Excel SUMIF fixed range vs entire column

tl;dr: Which should I use and/or which is more efficient =SUMIF(A$5:A$5555,$D5,B$5:B$5555) or =SUMIF(A:A,$D5,B:B)?

I’m doing a SUMIF in Excel.

Col A has LOB starting in row 5 and goes through row 5555.
Col B has Face Amount similarly.
Row 4 is a header.
Cell B3 is =SUM(B5:B5555)…just as a checksum since that’s good information to have.
Then starting in cell D5 I sum up the face amount by lob, so D5 is “WL,” D6 is “UL,” etc. and E5 is =SUMIF(A$5:A$5555,$D5,B$5:B$5555)…that’s copied down in col E for each LOB that I have.

I’m looking to make the calculation efficiency of the spreadsheet as good as is reasonable…if efficiency improves by 1% but usability degrades by 50% that’s not a good tradeoff.

Should I use =SUMIF(A$5:A$5555,$D5,B$5:B$5555) or =SUMIF(A:A,$D5,B:B)?

The problem with =SUMIF(A$5:A$5555… is that you always need to make sure that your data range is appropriately accounted for in the SUMIF statement. I’m wondering if =SUMIF(A:A… is horribly worse in calculation efficiency (since it may look at every cell in the column) or if it’s actually better. I have a vague recollection of reading somewhere that Excel actually does better with =SUMIF(A:A… but maybe I’m misremembering.

I’m reading this but haven’t found anything truly helpful so far.

I’ve started to use Tables frequently when I need SUMIF’s for just that reason. Then the SUMIF uses the table column name and the formula is invariant to the length of the data, but also very efficient. Simplifies data columns that are formulas too by auto copying them down when the table length changes size.

+1 for data tables!

Thank you for that idea…do your tables get updated on a month-by-month basis? I’m just curious how one goes about making sure that the tables are complete without re-setting them up every month.

For this particular project, my data will always have fewer rows than the month before, but, in general, how would this work for data that may have more or less rows every month?

Optimal is to use an external data connection to query the data directly into the table. Then you can just right-click and “Refresh” to update the data. Length/formula columns should all auto-correct.

If it’s the typical “get a file from somewhere/someone” and copy/paste the data into your file, then Tables are easier when the data gets longer with each update. If the data is longer, you can simply paste value it in and the table will grow to the new length and formula columns should auto-complete to the end. When the data is shorter, I usually delete (not clear) all except the header and 1st data row (to preserve formula columns). Then paste-value my new data in. Since it’s now longer than the table, it’ll auto-grow and be ready.

● ● ● ● ● ● ●

▶ **THE TASK**
Answer these questions about the Excel SUMIF thread above.
(a) Which cell serves as a checksum?
(b) In the asker's project, how does the number of rows change from month to month?
(c) What is described as the optimal way to update a table?

● ● ● ● ● ● ●

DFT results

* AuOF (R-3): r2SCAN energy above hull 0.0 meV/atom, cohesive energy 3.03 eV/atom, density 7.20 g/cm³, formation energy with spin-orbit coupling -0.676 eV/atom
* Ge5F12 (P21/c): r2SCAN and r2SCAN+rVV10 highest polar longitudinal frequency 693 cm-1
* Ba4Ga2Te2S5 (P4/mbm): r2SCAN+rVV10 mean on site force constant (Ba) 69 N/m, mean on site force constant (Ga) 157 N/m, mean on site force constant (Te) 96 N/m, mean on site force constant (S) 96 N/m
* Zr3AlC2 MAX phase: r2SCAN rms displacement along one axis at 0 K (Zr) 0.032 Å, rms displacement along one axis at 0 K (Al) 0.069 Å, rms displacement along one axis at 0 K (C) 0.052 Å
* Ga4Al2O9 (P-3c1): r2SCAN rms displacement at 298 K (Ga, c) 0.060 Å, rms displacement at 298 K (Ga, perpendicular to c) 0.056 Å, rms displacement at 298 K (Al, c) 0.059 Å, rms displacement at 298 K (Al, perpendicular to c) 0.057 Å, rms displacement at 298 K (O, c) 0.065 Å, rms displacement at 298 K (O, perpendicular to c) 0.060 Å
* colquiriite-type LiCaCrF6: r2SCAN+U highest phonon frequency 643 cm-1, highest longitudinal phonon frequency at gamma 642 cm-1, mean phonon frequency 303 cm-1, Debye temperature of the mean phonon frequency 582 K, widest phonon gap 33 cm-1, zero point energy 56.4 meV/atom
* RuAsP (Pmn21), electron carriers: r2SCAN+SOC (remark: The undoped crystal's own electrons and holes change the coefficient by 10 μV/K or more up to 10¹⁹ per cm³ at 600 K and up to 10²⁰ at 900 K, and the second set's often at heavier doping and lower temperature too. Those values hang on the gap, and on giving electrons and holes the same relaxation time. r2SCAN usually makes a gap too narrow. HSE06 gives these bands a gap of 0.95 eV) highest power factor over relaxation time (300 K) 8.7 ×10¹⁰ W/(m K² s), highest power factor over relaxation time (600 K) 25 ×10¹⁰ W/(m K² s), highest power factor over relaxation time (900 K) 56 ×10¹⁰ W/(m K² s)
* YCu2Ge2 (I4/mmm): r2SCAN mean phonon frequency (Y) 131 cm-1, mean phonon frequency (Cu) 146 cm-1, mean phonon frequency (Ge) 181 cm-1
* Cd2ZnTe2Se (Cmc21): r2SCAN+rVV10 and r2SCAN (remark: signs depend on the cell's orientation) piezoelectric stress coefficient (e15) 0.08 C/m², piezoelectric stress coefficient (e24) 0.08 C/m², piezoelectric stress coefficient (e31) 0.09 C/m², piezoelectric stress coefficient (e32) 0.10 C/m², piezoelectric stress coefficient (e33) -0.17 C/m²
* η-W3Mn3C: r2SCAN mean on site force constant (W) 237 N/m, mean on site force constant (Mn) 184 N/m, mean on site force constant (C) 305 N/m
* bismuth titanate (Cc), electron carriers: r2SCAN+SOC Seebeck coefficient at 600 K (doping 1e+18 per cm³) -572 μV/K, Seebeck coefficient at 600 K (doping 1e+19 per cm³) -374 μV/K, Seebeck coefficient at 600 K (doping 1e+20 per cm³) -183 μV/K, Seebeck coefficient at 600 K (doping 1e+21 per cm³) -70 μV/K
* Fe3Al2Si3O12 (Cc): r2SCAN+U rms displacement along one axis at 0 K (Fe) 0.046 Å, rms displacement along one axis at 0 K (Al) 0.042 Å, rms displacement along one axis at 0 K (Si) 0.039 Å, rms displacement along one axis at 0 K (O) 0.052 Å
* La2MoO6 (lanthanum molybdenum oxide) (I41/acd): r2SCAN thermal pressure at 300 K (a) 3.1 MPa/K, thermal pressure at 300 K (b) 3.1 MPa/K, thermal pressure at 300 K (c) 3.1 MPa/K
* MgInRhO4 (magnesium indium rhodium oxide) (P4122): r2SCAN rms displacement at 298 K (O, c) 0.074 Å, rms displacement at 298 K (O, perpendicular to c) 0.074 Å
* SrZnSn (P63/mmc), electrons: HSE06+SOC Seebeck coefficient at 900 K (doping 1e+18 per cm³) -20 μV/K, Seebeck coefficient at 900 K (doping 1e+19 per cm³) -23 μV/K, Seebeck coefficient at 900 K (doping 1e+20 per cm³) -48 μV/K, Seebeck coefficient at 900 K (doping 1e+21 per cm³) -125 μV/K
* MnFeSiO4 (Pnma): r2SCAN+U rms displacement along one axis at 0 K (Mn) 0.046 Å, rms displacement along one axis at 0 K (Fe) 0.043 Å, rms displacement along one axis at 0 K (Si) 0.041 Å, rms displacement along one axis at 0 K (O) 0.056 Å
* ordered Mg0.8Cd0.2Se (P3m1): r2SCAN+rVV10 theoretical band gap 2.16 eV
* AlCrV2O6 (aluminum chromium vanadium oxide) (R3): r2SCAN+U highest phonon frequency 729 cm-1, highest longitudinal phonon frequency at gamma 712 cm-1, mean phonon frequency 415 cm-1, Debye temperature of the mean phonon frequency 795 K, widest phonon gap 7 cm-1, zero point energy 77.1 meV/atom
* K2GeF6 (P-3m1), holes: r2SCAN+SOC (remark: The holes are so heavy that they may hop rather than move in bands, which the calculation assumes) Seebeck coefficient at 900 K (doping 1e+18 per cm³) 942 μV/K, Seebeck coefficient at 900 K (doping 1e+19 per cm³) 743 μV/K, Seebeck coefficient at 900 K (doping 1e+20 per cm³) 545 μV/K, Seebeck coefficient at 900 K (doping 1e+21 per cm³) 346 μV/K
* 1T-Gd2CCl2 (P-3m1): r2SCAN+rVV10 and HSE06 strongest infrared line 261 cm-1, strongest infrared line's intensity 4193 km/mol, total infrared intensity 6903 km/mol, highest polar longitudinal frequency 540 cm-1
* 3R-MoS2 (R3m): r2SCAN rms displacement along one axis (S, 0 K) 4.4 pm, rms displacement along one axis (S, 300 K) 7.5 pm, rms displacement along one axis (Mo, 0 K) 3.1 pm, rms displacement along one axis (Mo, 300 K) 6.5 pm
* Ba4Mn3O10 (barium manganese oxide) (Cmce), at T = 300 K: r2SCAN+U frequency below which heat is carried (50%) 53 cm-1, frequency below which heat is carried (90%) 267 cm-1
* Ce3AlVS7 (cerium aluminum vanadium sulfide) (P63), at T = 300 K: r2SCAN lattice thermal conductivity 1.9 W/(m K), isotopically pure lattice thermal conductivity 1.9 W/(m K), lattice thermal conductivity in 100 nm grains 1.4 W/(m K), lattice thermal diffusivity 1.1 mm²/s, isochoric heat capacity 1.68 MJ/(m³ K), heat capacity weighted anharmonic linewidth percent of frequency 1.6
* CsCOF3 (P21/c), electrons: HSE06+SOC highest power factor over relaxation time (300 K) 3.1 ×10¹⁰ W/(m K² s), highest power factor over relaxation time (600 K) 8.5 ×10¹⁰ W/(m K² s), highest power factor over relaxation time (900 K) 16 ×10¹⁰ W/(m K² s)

● ● ● ● ● ● ●

▶ **ANSWER BOX**
(a) Cell B3.
(b) There are always fewer rows than the month before.
(c) Using an external data connection to query the data directly into the table, then right-clicking and choosing "Refresh."